**DOCUMENT SEGMENT**
....

7city CFA

Financial Babel

Eli Ayache (2010) The Blank Swan: The End of Probability; John Wiley, Chichester

The mythical Tower of Babel was an enormous building designed to reach heaven. The story’s theme is competition between divine and human beings, the construction of the tower being a hubristic act of defiance against God. In recent history, humans have constructed many financial towers of Babel, seeking to defy risk and the uncertainties that underlie markets.

Unlike physical sciences bounded by actual phenomenon, social pseudo sciences, including economics and finance, entail a peculiar dialectic. Someone somewhere writes a paper. Someone somewhere else, either in the next room or half a world away, writes a paper citing the original, either agreeing or disagreeing with its arguments. If enough participants engage in the debate, then it becomes in varying stages a discussion group, a minor cult, an offshoot of an existing discipline or, in a few cases, an entirely new discipline.

This idea was the subject of a disarmingly short (6 page), simple yet intellectually puzzling short story by Jorge Luis Borges, the Argentinian writer, “Pierre Menard, the Author of Don Quixote". The story takes the form of literary criticism about the fictitious Pierre Menard, a 20th century French writer. The story describes Menard’s translation of Don Quixote, which in reality is a line for line recreation of the original. Ironic and humorous, the story raises profound questions about writing and interpretation.

Borges, writing as the reviewer, considers Menard’s Quixote to be much richer in allusion than the original text, to which it is identical. This reflects the context of the world and the author, which shapes the work. In “Pierre Menard”, Borges anticipated post-modern literary theory and philosophy.

Nassim Nicholas Taleb’s “Black Swan” is undergoing a similar developmental arc. If the Black Swan is Donald Rumsfeld’s Unknown Unknown, then the White Swan, a term now frequently used for anticipated crises, is the Known Unknown. There is also the Gray Swan, which presumably has elements of both. In “The Blank Swan”, Dr. Eli Ayache, a former derivative trader and principal of a software firm, extends the idea, perhaps creating the new discipline of “Cygnus Finance”.

“Pierre Menard” has its own history. In Italo Calvino’s “If on a Winter's Night a Traveleri”, a character, Silas Flannery, tries to copy a famous novel, “Crime and Punishment”, to assist his own writing. Gonzo journalist Hunter S. Thompson reportedly re-typed “The Great Gatsby” when studying at Columbia University. Intriguingly, Dr. Ayache’s critical analysis of “The Black Swan” was specifically structured around Borges’ “Pierre Menard”.

....

**YOUR ASSIGNMENT**
Going by the review of "The Blank Swan", explain in one to three sentences why Menard's Quixote is considered much richer in allusion than the original even though the two texts are identical.

**SUPPLIED DATA**
....

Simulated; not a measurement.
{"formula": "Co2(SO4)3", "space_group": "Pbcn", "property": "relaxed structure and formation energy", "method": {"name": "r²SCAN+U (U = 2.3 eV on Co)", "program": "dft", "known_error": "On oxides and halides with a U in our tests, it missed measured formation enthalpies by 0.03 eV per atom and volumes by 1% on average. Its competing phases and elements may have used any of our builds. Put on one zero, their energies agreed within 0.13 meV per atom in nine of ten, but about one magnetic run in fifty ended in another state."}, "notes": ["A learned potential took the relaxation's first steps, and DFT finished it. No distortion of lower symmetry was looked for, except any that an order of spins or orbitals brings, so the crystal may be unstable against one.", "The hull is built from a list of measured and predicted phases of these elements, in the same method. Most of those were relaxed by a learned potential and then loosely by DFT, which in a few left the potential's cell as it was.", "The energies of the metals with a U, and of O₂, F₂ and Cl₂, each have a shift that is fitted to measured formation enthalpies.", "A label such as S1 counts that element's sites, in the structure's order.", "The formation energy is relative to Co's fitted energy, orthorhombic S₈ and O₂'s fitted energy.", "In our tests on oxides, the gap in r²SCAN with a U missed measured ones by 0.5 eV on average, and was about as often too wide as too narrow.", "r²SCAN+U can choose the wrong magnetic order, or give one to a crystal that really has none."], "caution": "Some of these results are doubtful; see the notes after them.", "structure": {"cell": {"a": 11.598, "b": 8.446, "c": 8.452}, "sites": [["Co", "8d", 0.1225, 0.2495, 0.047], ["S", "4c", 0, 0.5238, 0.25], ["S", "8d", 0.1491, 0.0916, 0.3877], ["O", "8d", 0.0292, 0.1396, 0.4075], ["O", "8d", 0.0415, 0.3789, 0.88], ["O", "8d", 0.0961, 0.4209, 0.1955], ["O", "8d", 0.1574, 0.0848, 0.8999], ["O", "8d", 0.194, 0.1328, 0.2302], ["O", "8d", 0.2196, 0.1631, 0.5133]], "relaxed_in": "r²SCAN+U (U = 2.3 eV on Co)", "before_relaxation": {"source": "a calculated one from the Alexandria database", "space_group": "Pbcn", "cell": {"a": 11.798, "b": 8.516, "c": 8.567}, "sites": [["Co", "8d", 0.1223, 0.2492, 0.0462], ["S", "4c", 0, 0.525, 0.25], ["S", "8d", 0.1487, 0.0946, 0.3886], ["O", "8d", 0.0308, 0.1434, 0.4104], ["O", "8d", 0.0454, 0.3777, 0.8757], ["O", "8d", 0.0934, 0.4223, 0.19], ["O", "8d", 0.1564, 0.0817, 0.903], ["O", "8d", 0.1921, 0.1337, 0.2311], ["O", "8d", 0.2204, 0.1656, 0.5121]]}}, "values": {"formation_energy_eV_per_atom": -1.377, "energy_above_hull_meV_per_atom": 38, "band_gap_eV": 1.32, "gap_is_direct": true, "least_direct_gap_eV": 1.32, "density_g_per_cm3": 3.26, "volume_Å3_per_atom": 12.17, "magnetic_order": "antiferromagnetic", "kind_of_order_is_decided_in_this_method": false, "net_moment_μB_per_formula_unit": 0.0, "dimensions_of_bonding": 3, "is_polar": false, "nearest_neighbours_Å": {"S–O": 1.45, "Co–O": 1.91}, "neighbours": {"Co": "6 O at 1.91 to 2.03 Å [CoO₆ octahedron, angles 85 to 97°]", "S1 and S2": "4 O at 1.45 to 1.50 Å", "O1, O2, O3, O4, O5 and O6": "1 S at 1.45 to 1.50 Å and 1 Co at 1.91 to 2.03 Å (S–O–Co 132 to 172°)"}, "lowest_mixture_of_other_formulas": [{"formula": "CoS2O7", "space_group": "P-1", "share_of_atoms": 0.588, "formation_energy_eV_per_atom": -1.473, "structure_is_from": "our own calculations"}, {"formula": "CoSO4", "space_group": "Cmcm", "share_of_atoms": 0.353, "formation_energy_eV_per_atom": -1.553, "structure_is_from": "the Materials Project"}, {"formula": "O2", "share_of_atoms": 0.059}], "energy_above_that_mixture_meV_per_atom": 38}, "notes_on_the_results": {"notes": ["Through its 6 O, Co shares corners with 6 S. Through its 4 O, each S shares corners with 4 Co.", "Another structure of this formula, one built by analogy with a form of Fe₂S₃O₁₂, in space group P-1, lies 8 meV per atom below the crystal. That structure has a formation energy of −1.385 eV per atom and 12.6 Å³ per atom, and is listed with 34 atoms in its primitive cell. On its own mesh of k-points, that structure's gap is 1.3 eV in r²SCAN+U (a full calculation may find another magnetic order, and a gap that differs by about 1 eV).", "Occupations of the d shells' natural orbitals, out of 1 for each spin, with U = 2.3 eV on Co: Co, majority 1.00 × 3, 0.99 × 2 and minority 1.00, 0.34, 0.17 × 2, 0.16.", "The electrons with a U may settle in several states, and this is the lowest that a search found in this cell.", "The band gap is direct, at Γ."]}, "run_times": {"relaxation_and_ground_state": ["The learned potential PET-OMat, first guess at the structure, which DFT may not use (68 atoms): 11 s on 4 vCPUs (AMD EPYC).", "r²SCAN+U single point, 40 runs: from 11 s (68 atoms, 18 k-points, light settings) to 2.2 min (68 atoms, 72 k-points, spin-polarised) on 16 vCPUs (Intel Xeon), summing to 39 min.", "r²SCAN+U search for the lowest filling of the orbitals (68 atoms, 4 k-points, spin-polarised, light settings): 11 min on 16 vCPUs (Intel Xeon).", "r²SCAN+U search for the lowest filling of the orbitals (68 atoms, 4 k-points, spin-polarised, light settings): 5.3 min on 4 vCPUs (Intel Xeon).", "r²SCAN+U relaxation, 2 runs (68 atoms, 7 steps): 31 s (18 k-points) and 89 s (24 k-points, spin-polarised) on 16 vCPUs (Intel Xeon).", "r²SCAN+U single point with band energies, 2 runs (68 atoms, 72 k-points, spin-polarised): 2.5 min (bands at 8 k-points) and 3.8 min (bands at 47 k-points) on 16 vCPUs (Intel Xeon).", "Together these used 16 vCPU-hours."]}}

....

**RESULT OF THIS TASK**
The greater richness that Borges, writing as the reviewer, finds in Menard's Quixote reflects the context of the world and the author. That context shapes the work, even though its text is identical to the original.